*ABOUT THIS TASK*: Reproduce exactly the lines of the material beneath, from the line that contains "22. α-Ti (P63/mmc), (0001)" to the line that contains "elementary step AlHCl*", both included, and no other lines.
»»
Calculated properties

DFT-PBE predicts that triclinic CsRbSn4Cl5Br5 in P1, triclinic has an E_form of -1.24 eV per atom. DFT-PBEsol predicts that tetragonal La2BiO2 in I4/mmm, tetragonal has an E_form of -2.76 eV per atom. optB86b-vdW predicts that monoclinic FePdSi2 in P2_1, monoclinic (remark: doubtful: it includes the strain energy of another functional's geometry) has an E_form of -0.42 eV per atom. DFT (LDA) gives Mg4Ag3Au in Im-3m an E_form of -0.37 eV per atom. PBE+D3(BJ) gives tetragonal TlInTe5 in I-4, tetragonal an E_form of -0.19 eV per atom. LAK predicts that monoclinic GeBiSbTe4 in C2/m, monoclinic (remark: doubtful: it includes the strain energy of another functional's geometry) has an E_form of 0.15 eV per atom. SevenNet-0+D3(BJ) (machine-learned potential) gives rhombohedral SbNbN2Cl2 in R3m, rhombohedral an E_form of -0.65 eV per atom. DFT (LDA) gives monoclinic Sn4Se2TeS in C2/m, monoclinic (remark: doubtful: it includes the strain energy of another functional's geometry) an E_form of -0.40 eV per atom. DFT (r2SCAN) predicts that hexagonal Ni2As in P-62m, hexagonal (remark: doubtful: it includes the strain energy of another functional's geometry) has an E_form of -0.24 eV per atom. DFT (r2SCAN) predicts that trigonal Si4GeC3 in P3m1, trigonal has an E_form of 0.03 eV per atom. optB88-vdW gives hexagonal Cs3NbAl2C3 in P-62m, hexagonal an E_form of 0.24 eV per atom. PET-OMat-S (machine-learned potential) gives NbSTe in R3m (remark: doubtful: it includes the strain energy of another functional's geometry) an E_form of -0.71 eV per atom.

MACE-MPA-0 (machine-learned potential) run on As4Co2La2NiPt [C222] finished: bulk elastic modulus = 96 GPa
PET-OMAD-S+D3(BJ) (machine-learned potential) run on AlGaSSe [P3m1] (remark: without LO-TO splitting) finished: ω_max(Γ) = 433 1/cm
DFT (LDA) run on AsFe5Si [P4/mmm] finished: D(E) averaged from about 0.2 eV below to about 0.2 eV above EF = 1.402 states/eV per atom, DOS spin polarization near EF = -43.32 %, largest single-site spin moment (m_max) = 2.160 μB
DFT-PBEsol run on As4GaIn4P [Imm2] finished: E_form = -0.21 eV atom⁻¹
GFN1-xTB (tight binding) run on AlGa2P3 [P3m1], +2% biaxial strain in (0001), no Poisson relaxation finished: strain energy = 8.959 meV/atom, mean in-plane stress σ∥ (positive = tensile) = 3.091 GPa
hybrid DFT (HSE06) run on titanium monosulphide [P-6m2] finished: calculated band gap = 0.00 eV
DFT-PBEsol run on Cs3K3S2Se3Te [R3] finished: cell volume per atom = 38.5 Å3/atom
DFT (r2SCAN) run on Ti3NbCN3 [Pmm2] finished: total EPC strength λ = 0.790, electron mean free path λ (300 K) = 3.363 nm
DFT-PBEsol run on Ga4NP2As [Cm], +1.2% biaxial strain in the (001) plane finished: lowest Γ-point phonon frequency excluding acoustic modes (imaginary reported as negative) = 72.53 1/cm
DFT-PBEsol run on Al3GaIn2N6 [P3m1] finished: harmonic average of the effective mass of holes over crystal directions = 0.629 m0, shear modulus (VRH average) = 83.64 GPa, VRH Young's modulus = 215.7 GPa, second-order elastic constant C11 = 286.8 GPa, second-order elastic constant C12 = 113.5 GPa
DFT (LDA) run on AuC2Li [P-6m2] (remark: without LO-TO splitting) finished: ω_max(Γ) = 2052 1/cm [experimental value: highest zone-centre phonon 1998 cm⁻¹ (Raman)]
hybrid DFT (HSE06) run on LaCo2B2 [I4/mmm], -2% biaxial strain in the (001) plane (remark: without LO-TO splitting) finished: ω_max(Γ) = 642 1/cm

{"compound": "Y3InSbAsTe2", "space_group": "R3m", "method": "r²SCAN", "density [g/cm³]": 5.73, "energy above competing phases [meV/atom]": 47, "cohesive energy [eV/atom]": 4.46, "states at Fermi level [per eV per atom]": 0.09}
{"compound": "(100)-oriented Zn2PtRu3O12 surface", "space_group": "Cmmm", "system": "slab: large", "method": "r²SCAN", "adsorption energy of H2O by r2SCAN [eV]": -0.61, "adsorption energy of NH3 by r2SCAN [eV]": -2.20, "adsorption energy of H2O less that of NH3 by r2SCAN [eV]": 1.60}
{"compound": "TaNi", "space_group": "Pmma", "method": "r²SCAN", "root-mean-square Fermi velocity [10⁵ m/s]": 4.59, "plasma frequency along a [eV]": 4.31, "plasma frequency along b [eV]": 7.11, "plasma frequency along c [eV]": 4.23}
{"compound": "CsGaTe2", "space_group": "C2/c", "method": "r²SCAN", "volume [Å³/atom]": 42.0}
{"compound": "pyrochlore yttrium pyrogermanate", "method": "r2SCAN, averaged at 300 K, over all directions", "mean hole mass [mₑ]": 2.58}
{"compound": "BaZr6Sn", "space_group": "Cmcm", "method": "r²SCAN", "shear modulus [GPa]": 25, "Young's modulus [GPa]": 63}
{"compound": "Ga4As3P", "space_group": "P-43m", "method": "r²SCAN", "net moment [μB/atom]": 0.00}
{"compound": "(211)-oriented Sn5O6 surface", "space_group": "P2_1/c", "method": "r²SCAN", "surface energy [J/m2]": 0.51}
{"compound": "Ni4In2RhRuO12", "space_group": "R3", "method": "r²SCAN", "shear modulus [GPa]": 76, "Young's modulus [GPa]": 201}
{"compound": "C5H6O2N2", "space_group": "Ibam", "method": "r2SCAN+rVV10", "net moment [μB/atom]": 0.00}
{"compound": "MnIn17Ga18As35Te", "space_group": "Pm", "method": "r2SCAN+rVV10", "energy of formation [eV/atom]": -0.38}
{"compound": "Cs4AgI3", "space_group": "P4/mmm", "method": "HSE", "computed least direct gap [eV]": 2.09, "computed band gap with spin-orbit coupling [eV]": 1.48}
{"compound": "BaMg2ZnGa2Ge2O10F2", "space_group": "C2", "method": "HSE", "volume [Å³/atom]": 13.3}
{"compound": "RuPt2Au2", "space_group": "R-3m", "method": "r²SCAN", "volume [Å³/atom]": 15.8}
{"compound": "PtZr4C2Cl3", "space_group": "C2/m", "method": "r²SCAN", "energy of formation [eV/atom]": -1.40}
{"compound": "CaHf2N3", "space_group": "P-3m1", "method": "r2SCAN+rVV10", "energy of formation [eV/atom]": -1.96}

Computed values

1. orthorhombic Ta2O5 (Pbam), V_O⁰ (site 3 of 3), 28 atoms per supercell: PBE0@PBE calculated widest gap near the Fermi level 3.041 eV, calculated gap between filled and empty levels 2.670 eV; vs observed: undoped Ta2O5 (phase not stated): band gap = 3.9 eV
2. SnGeO4 (P21212), (010) surface, 5.1 Å film: PBE ionization energy 7.40 eV
3. α-MoCl3, V_Mo⁰, Cl-rich environment, 32 atoms per supercell: rVV10 formation energy -2.39 eV
4. orthorhombic Fe5PtNi4 (Pmmm), Co_Ni (next to 8 Fe, 3 Ni and 1 Pt), 25% Co substitution: PBE density of states within about 0.4 eV of the Fermi level 0.887 states/eV per atom, spin polarisation near the Fermi level -46.16 %, net spin moment of the cell 17.21 μB, largest spin moment on one atom 2.759 μB
5. GaP (P3m1), Te substituting for P, 1 in 18: MACE-MPA-0 (machine-learned potential) substitution energy 0.36 eV
6. FeB-type TiSi (010) (Pnma), 5.5 Å thick layer: PBE work function 4.12 eV
7. trigonal MgZn3O4 (11-20) (P3m1), 4.9 Å thick layer: PBEsol+D3(BJ) ionization energy 5.91 eV
8. Y2GeI2 (R-3m): rVV10 (remark: doubtful: the gap is so narrow that the bands may be crossed or inverted) calculated band gap 0.08 eV
9. rhombohedral ScFeCl6 (R3), nanosheet, layer count 2: rev-vdW-DF2 electron affinity 6.90 eV
10. diamond-cubic Ge (Fd-3m): GFN1-xTB (tight binding) volume 24.4 Å³/atom; vs observed: volume = 22.63 Å³/atom (298 K, diffraction)
11. rucklidgeite (PbBi2Te4), nanosheet, layer count 2: LDA (VWN) calculated band gap 0.62 eV; vs observed: PbBi2Te4 (R-3m): band gap = 0.23 eV (an indirect gap, at 17 K, by angle-resolved photoemission, on a single crystal)
12. orthorhombic IrNiGeSi (100) (Pmn21), 5.3 Å thick layer: WC density of states within about 0.2 eV of the Fermi level 0.497 states/eV per atom
13. rhombohedral ScSbSe2Te (R3m), nanosheet, 1-layer: HSE06 calculated band gap 1.67 eV
14. triclinic YSc2GaN4 (P1): HSEsol calculated band gap 1.63 eV
15. trigonal MgCdZnO3 (11-20) (P3m1), 4.7 Å thick layer: SevenNet-0 (machine-learned potential) surface energy 1.19 J/m2
16. BaCl2 (P-62m), (10-10) surface, 20.7 Å film: PBEsol surface energy 0.29 J/m2
17. monoclinic Pt6STe5 (010) (Cm), 5.8 Å thick layer: PET-MAD-S 1.6 (machine-learned potential) surface energy 1.02 J/m2
18. trigonal SrCd2As2 (P-3m1), Cu_i⁰, +1.2% biaxial strain in the (0001) plane of the ordered structure, 30-atom supercell: PBEsol largest shift of a host atom 0.218 Å
19. monoclinic BiS2 (001) (C2/m), 4.4 Å thick layer: PBE0@PBE calculated band gap 2.94 eV; vs observed: BiS2 (monoclinic high-pressure phase, C2/m): band gap = 1.1 eV (powder, UV-Vis-NIR spectroscopy)
20. trigonal AgGaSeTe (P3m1): PET-OMAD-S (machine-learned potential) shear modulus (Hill average) 13.16 GPa, Young's modulus (Hill average) 37.04 GPa, elastic constant C11 80.64 GPa, elastic constant C12 56.59 GPa, elastic constant C13 55.34 GPa, elastic constant C33 104.0 GPa
21. FeAsS (P21/c), (001) surface, 10.5 Å film: LDA (remark: doubtful) surface energy 1.49 J/m2
22. α-Ti (P63/mmc), (0001) surface, 9.2 Å film: PBE (remark: doubtful: it includes the strain energy of another functional's geometry) surface energy 2.00 J/m2; vs observed: Ti (P63/mmc): mean surface energy = 1.7 J/m²
23. Al3P2As, film with its surfaces parallel to the (100) planes, parent-cubic {110} orientation, with a thickness of about 8 Å: optB86b-vdW electron affinity 4.48 eV
24. tetragonal Ba2BiNbO6 (I4/m): TPSS (remark: doubtful: it includes the strain energy of another functional's geometry) formation energy -2.54 eV/atom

crystal  symmetry  system  functional  result
GaAl6P2As5  Imm2  -  PET-OMAD-S (machine-learned potential)  E_form -0.44 eV atom⁻¹
Ag3CuS2  I41/a  biaxial ε∥ = +0.8%, (001) plane  DD-r2SCANH  threshold energy for strong absorption (10 per micrometer) 2.615 eV; power reflection coefficient at 589 nm 28.91 %; RI at 589 nm 3.320; RI at 193 nm 1.953; extinction coefficient κ (λ = 193 nm) 1.724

Calculated properties

elementary step AlHCl* → AlCl* + H* at the Al/Co-terminated (110) surface of CoAl | rev-vdW-DF2 | Al-H distance in the transition state (breaking bond) 2.24 Å | magnitude of the transition state's imaginary frequency (rigid slab) 332 cm-1 | net Bader charge on the adsorbate in the transition state 0.56 e
reaction AlH(Me-amd)* → Al(Me-amd)* + H* on Al-terminated RuAl(100), Me-amd: N,N'-dimethylacetamidinate | rev-vdW-DF2 | Al-H distance in the transition state (breaking bond) 3.36 Å | magnitude of the transition state's imaginary frequency (rigid slab) 179 cm-1 | net Bader charge on the adsorbate in the transition state -1.11 e | zero-point correction to the forward barrier -0.11 eV
AlH(CH$_{3}$)Br* -> Al(CH$_{3}$)Br* + H* on γ-TiAl(110) with Al termination | rev-vdW-DF2 | Al-H distance in the transition state (breaking bond) 2.03 Å | magnitude of the transition state's imaginary frequency (rigid slab) 261 cm-1 | net Bader charge on the adsorbate in the transition state -1.14 e | zero-point correction to the forward barrier -0.07 eV
AlH(CH$_{3}$)$_{2}$I(ads) → Al(CH$_{3}$)$_{2}$I(ads) + H(ads) on Al-terminated Al$_{3}$Ti(110) | rev-vdW-DF2 | Al-H distance in the transition state (breaking bond) 2.17 Å | magnitude of the transition state's imaginary frequency (rigid slab) 38 cm-1 | net Bader charge on the adsorbate in the transition state -1.70 e | zero-point correction to the forward barrier -0.04 eV
elementary step AlH(CH$_{2}$CHCH$_{2}$)* → Al(CH$_{2}$CHCH$_{2}$)* + H* at the Al/Rh-terminated (110) surface of RhAl | rev-vdW-DF2 | Al-H distance in the transition state (breaking bond) 2.54 Å | magnitude of the transition state's imaginary frequency (rigid slab) 260 cm-1 | net Bader charge on the adsorbate in the transition state 0.85 e | zero-point correction to the forward barrier -0.04 eV
the reaction AlHI2* → AlI2* + H* on Al-terminated θ-CuAl2(001) | rev-vdW-DF2 | Al-H distance in the transition state (breaking bond) 2.24 Å | magnitude of the transition state's imaginary frequency (rigid slab) 127 cm-1 | net Bader charge on the adsorbate in the transition state -1.09 e | zero-point correction to the forward barrier -0.06 eV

Calculated properties

Sr2CuFeO3S(100) surface [#129], thickness t = 7.7 Å; hybrid DFT (HSE06); ionization potential: 4.02 eV
HfSTe [#6], two-dimensional (2D) nanosheet, 1 ML; MVS (remark: doubtful: the cells may differ in a second way, such as a distortion that only some of them made, so their differences needn't come from the stated change); ionization potential: 5.42 eV
SrWO4 [Cmc21], (110) surface, 3.7 Å film; BEEF-vdW; ionization potential: 6.75 eV
Ba3Ni2O6(101) surface [#139], thickness t = 7.6 Å; DFT (r2SCAN); ionization potential: 4.38 eV
Ca3SiO4Br2(110) surface [#2], thickness t = 8.8 Å; DFT (r2SCAN); ionization potential: 6.10 eV
BiIn2SbTe6, two-dimensional (2D) nanosheet; DFT (PBEsol) (remark: doubtful); ionization potential: 4.97 eV
Ge2STe [R3m], (11-20) surface, 4.0 Å film; DFT (PBEsol); ionization potential: 4.90 eV
Pb4S3Se(010) surface [#59], thickness t = 9.0 Å; hybrid DFT (HSE06); ionization potential: 4.79 eV
GaAlNP(11-20) surface [#156], thickness t = 5.2 Å; PBEsol+D3(BJ); ionization potential: 5.44 eV
Ba2PdSe(11-20) surface [#166], thickness t = 6.8 Å; DFT (r2SCAN); ionization potential: 3.10 eV
KZrSe2F(010) surface [#11], thickness t = 5.7 Å; hybrid DFT (HSE06); ionization potential: 5.26 eV
Ga2SeS [#160], two-dimensional (2D) nanosheet, thickness of 2 layers; rev-vdW-DF2 (remark: doubtful); ionization potential: 5.65 eV
Rb2MgCl2Br2(100) surface [#139], thickness t = 12.5 Å; HSEsol; ionization potential: 6.55 eV
WMoS3Se [Cm], sheet, 2 layers; HSE06+D3(BJ) (remark: doubtful); ionization potential: 6.09 eV
HfSn4SSe9, sheet; optB86b-vdW (remark: doubtful); ionization potential: 5.99 eV
A-type gadolinium sesquioxide(11-20) surface, thickness t = 7.4 Å; HISS; ionization potential: 5.45 eV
««
*EXERCISE SOLUTION*:
22. α-Ti (P63/mmc), (0001) surface, 9.2 Å film: PBE (remark: doubtful: it includes the strain energy of another functional's geometry) surface energy 2.00 J/m2; vs observed: Ti (P63/mmc): mean surface energy = 1.7 J/m²
23. Al3P2As, film with its surfaces parallel to the (100) planes, parent-cubic {110} orientation, with a thickness of about 8 Å: optB86b-vdW electron affinity 4.48 eV
24. tetragonal Ba2BiNbO6 (I4/m): TPSS (remark: doubtful: it includes the strain energy of another functional's geometry) formation energy -2.54 eV/atom

crystal  symmetry  system  functional  result
GaAl6P2As5  Imm2  -  PET-OMAD-S (machine-learned potential)  E_form -0.44 eV atom⁻¹
Ag3CuS2  I41/a  biaxial ε∥ = +0.8%, (001) plane  DD-r2SCANH  threshold energy for strong absorption (10 per micrometer) 2.615 eV; power reflection coefficient at 589 nm 28.91 %; RI at 589 nm 3.320; RI at 193 nm 1.953; extinction coefficient κ (λ = 193 nm) 1.724

Calculated properties

elementary step AlHCl* → AlCl* + H* at the Al/Co-terminated (110) surface of CoAl | rev-vdW-DF2 | Al-H distance in the transition state (breaking bond) 2.24 Å | magnitude of the transition state's imaginary frequency (rigid slab) 332 cm-1 | net Bader charge on the adsorbate in the transition state 0.56 e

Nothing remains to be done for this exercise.